The Way We Were (1973)

Overwrought, weepy, and fantastically enjoyable, The Way We Were plays its hand with a lush theme song and an innate awareness of its lead actors’ personas. Barbra Streisand is Katie, an earnest student radical with a tangle of mousy hair. Redford is Hubbell, a college jock so irritatingly square-jawed that Katie quips at him: “Look who it is, America the Beautiful.” Both as an expression of the emotional toll of the Hollywood blacklist – and as a rebuke to every latter-day romance where the smart guy gets the attractive girl – The Way We Were is the kind of unabashedly swooning romantic drama that you’d be foolish to call a guilty pleasure. 

The Sting (1973)

Director: George Roy Hill

The Sting (1973)

This joyful Depression-era film features Paul Newman as a greying old-trick confidence man and Redford as a small-time thief and gambler. Segmented into novelistic sections, the yarn about good-natured con men avenging an old friend is insubstantial and entertaining – sheer Hollywood fantasy. The Sting is a magnificently nostalgic film, without an iota of new wave sensibility. At worst, it can sometimes feel like a glamour vehicle for its stars, positioned to let two of Hollywood’s most handsome men swan around in a variety of tuxedos. Still, that’s hardly a deterrent – and The Sting is a reminder that old-fashioned films with traditional stars were still thriving amid the counterculture stylings of the decade.

Three Days of the Condor (1975)

Director: Sydney Pollack

Three Days of the Condor (1975)

In this high-70s political thriller, Redford is a government pencil-pusher who suddenly finds himself at the top of the CIA’s internal kill list.
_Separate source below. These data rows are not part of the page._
Experiment gives Cu2GaAlTe4 (alloy, I-42d) a band gap of 1.42 eV (nanostructure). When Cu2GaAlTe4 in No. 82 is calculated with HSE06+D3, the calculated smallest direct band-gap energy Eg,dir is 1.89 eV, the calculated SOC-corrected band gap is 1.50 eV, the volumetric mass density is 5.80 g/cm3 and the E_compound − E_competing phases is 0 meV per atom.

When Mg3NiGa3 (001) in No. 12 (no spin) is calculated with DFT-r2SCAN, the vacuum work function is 4.05 eV.

When Li2Mn3I8 in R-3m is calculated with r2SCAN+rVV10, the average volume per atom is 33.2 Å³ per atom.

We ran DFT-r2SCAN on TbNb2N4 in No. 63 and found that its volumetric mass density is 8.08 g/cm3, its E_compound − E_competing phases is -98 meV per atom and its density of states at the Fermi energy is 0.17 per eV per atom.

We ran r2SCAN+rVV10 on NiGa15Si8Te8 in No. 5 and found that its shear modulus is 30 GPa and its Young's modulus E is 76 GPa.

When Cu6SnWS8 (201) in No. 115 is calculated with DFT-r2SCAN, the surface energy σ is 0.44 J m-2.

We ran DFT-r2SCAN on Ba2NiScPO3 in No. 129 and found that its volumetric mass density is 5.52 g/cm3, its E_compound − E_competing phases is -5 meV per atom, its cohesive energy (E_coh) is 5.67 eV/atom and its density of states at the Fermi energy is 0.19 per eV per atom.

When AcPt2In in No. 194 is calculated with the RPA on formation and cohesion (on r2SCAN's orbitals) (remark: from fcc In), the formation energy in the random phase approximation is -0.87 eV/atom.

We ran DFT-r2SCAN on the (001) surface of CuMn2O4 in I41/amd and found that its surface energy σ is 0.74 J m-2.

When Sr3CdO in No. 123 is calculated with r2SCAN+rVV10, the volumetric mass density is 4.65 g/cm3, the E_compound − E_competing phases is 31 meV per atom, the cohesive energy (E_coh) is 3.33 eV/atom and the density of states at the Fermi energy is 0.64 per eV per atom.

When HfZnGe2 (001) in No. 129 is calculated with DFT-r2SCAN (remark: on the Ge side of (001), N next to Ge and Hf, H to Ge), the DFT-r2SCAN energy of side-by-side NH3 dissociation products is 0.07 eV.

We ran r2SCAN+rVV10 on alpha-arsenic(II) sulfide (110) and found that its surface energy σ is 0.19 J m-2.

We ran DFT-r2SCAN on Sc3OsC4 in Immm and found that its shear modulus is 128 GPa and its Young's modulus E is 318 GPa.

Measurements on the (110) surface of ZnS (F-43m) find an ionisation energy of 7.5 eV ((110) face, photoemission). We ran r2SCAN+rVV10 on zinc-blende ZnS (110) in No. 216 and found that its IP is 6.31 eV.

We ran r2SCAN+rVV10 on Na3Au3Bi2 in No. 166 and found that its volumetric mass density is 8.92 g/cm3, its E_compound − E_competing phases is 22 meV per atom, its cohesive energy (E_coh) is 2.80 eV/atom and its density of states at the Fermi energy is 0.04 per eV per atom.

When Ta3Al in No. 63 is calculated with DFT-r2SCAN, the weighted surface energy of the Wulff shape is 2.51 J m-2, the area fraction of the dominant facet family in the Wulff shape is 30 %, the particle flatness (Wulff model) is 1.01, the elongation ratio of the Wulff shape is 1.07, the degree of sphericity of the equilibrium crystal habit is 0.95 and the formation energy at a particle size of 5 nm is 0.151 eV/atom.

gaseous TiF4(AsH3), name: (arsine)tetrafluorotitanium by r2SCAN-D4//ωB97X-D3(BJ) (remark: not checked against measurements) => vertical ionization energy 10.87 eV, adiabatic ionization energy (the cation is in loosely held pieces) 9.48 eV, vertical electron affinity 0.46 eV, adiabatic electron affinity 1.20 eV, anion vertical detachment energy 2.19 eV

First-principles data

Na₂ZnGeO₄ (I4̄, #82), (100) slab by r2SCAN → adsorption energy of whole H2 in r2SCAN -0.11 eV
CeS2Cl5 (space group P1); r2SCAN+rVV10; energy above hull (E_hull): 70 meV atom⁻¹; cohesion energy: 3.58 eV/atom; density: 2.83 g cm⁻³
Tl2AgSbCl6 (space group P2_1/c); r2SCAN+rVV10; computed smallest same-k valence-to-conduction gap with SOC: 2.33 eV
LaPt2Al (space group Pnma); r2SCAN; DOS(E_F): 0.57 per eV per atom
Na2TaVSe4 (space group P-6m2); r2SCAN; average Bader charge of Na: 0.84 e; average Bader charge of Ta: 1.47 e; average Bader charge of V: 1.35 e; average Bader charge of Se: -1.12 e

It’s a mixed bag of a film; if the upshot is simply the corruption of the CIA, it’s not exactly a shocking revelation. One only has to look at their covert operations abroad in the mid-70s to guess as much. Nonetheless, the concluding moments – ambiguous, pessimistic, and hinting at futility – give the film a real sting in its tail.

All the President’s Men (1976)

Director: Alan J. Pakula

All the President’s Men (1976)

Aided by cinematographer Gordon Willis’s superlative use of shadow and light, All the President’s Men was the last in a trio of films directed by Alan J. Pakula that are loosely known as his ‘paranoia trilogy’. It was Redford who approached Washington Post reporters Bob Woodward and Carl Bernstein, the men responsible for uncovering the Watergate scandal and bringing down a President. The pair were initially uneasy about having their story adapted for the screen, but Pakula was exacting – sticking faithfully to the first seven months of real-life events. It’s perhaps the penultimate journalist-as-hero film, but Redford’s turn as Woodward contains the slightest hint of ruthlessness – just enough to let you believe that careerism plays a part in many good deeds.

Brubaker (1980)

Director: Stuart Rosenberg

Brubaker (1980)

Stuart Rosenberg’s absorbing prison drama – based on real-life incidents in an Arkansas prison – stars a typically subdued Redford as Henry Brubaker, the new reform warden at a rough southern prison. Abuse and corruption are rife, polluting local business, the state police, and even the governor’s office. Brubaker, a principled, steely-minded individualist, begins to make radical changes to the prison, and steadily realises just how rotten the whole system is. It’s easy to see why Redford was attracted to the liberal cause of prison reform – and the heroic role. While Brubaker can be a little bit on the nose at times, it’s a wholly likable film – and Redford is a pro at embodying a hard-headed idealist.

All Is Lost (2013)

Director: J.C. Chandor

All Is Lost (2013)

J.C. Chandor’s second film, after Margin Call (2011), imagines a spry 77-year-old sailor who is inexplicably alone at sea. He awakes one morning to find his boat has been badly punctured by a wayward shipping container. As the situation degenerates, Chandor offers what what feels like a gorgeously pared down re-telling of The Old Man and the Sea – a simply-told, enthralling survival story, expressed with minimal dialogue. Redford’s familiar, weathered face, which we know has been lined by wind and Utah sun, is the only one we see for the duration of the film. As he drifts through the open sea, lonely and maybe doomed, Redford gives a defining late-career performance of endurance and desperation.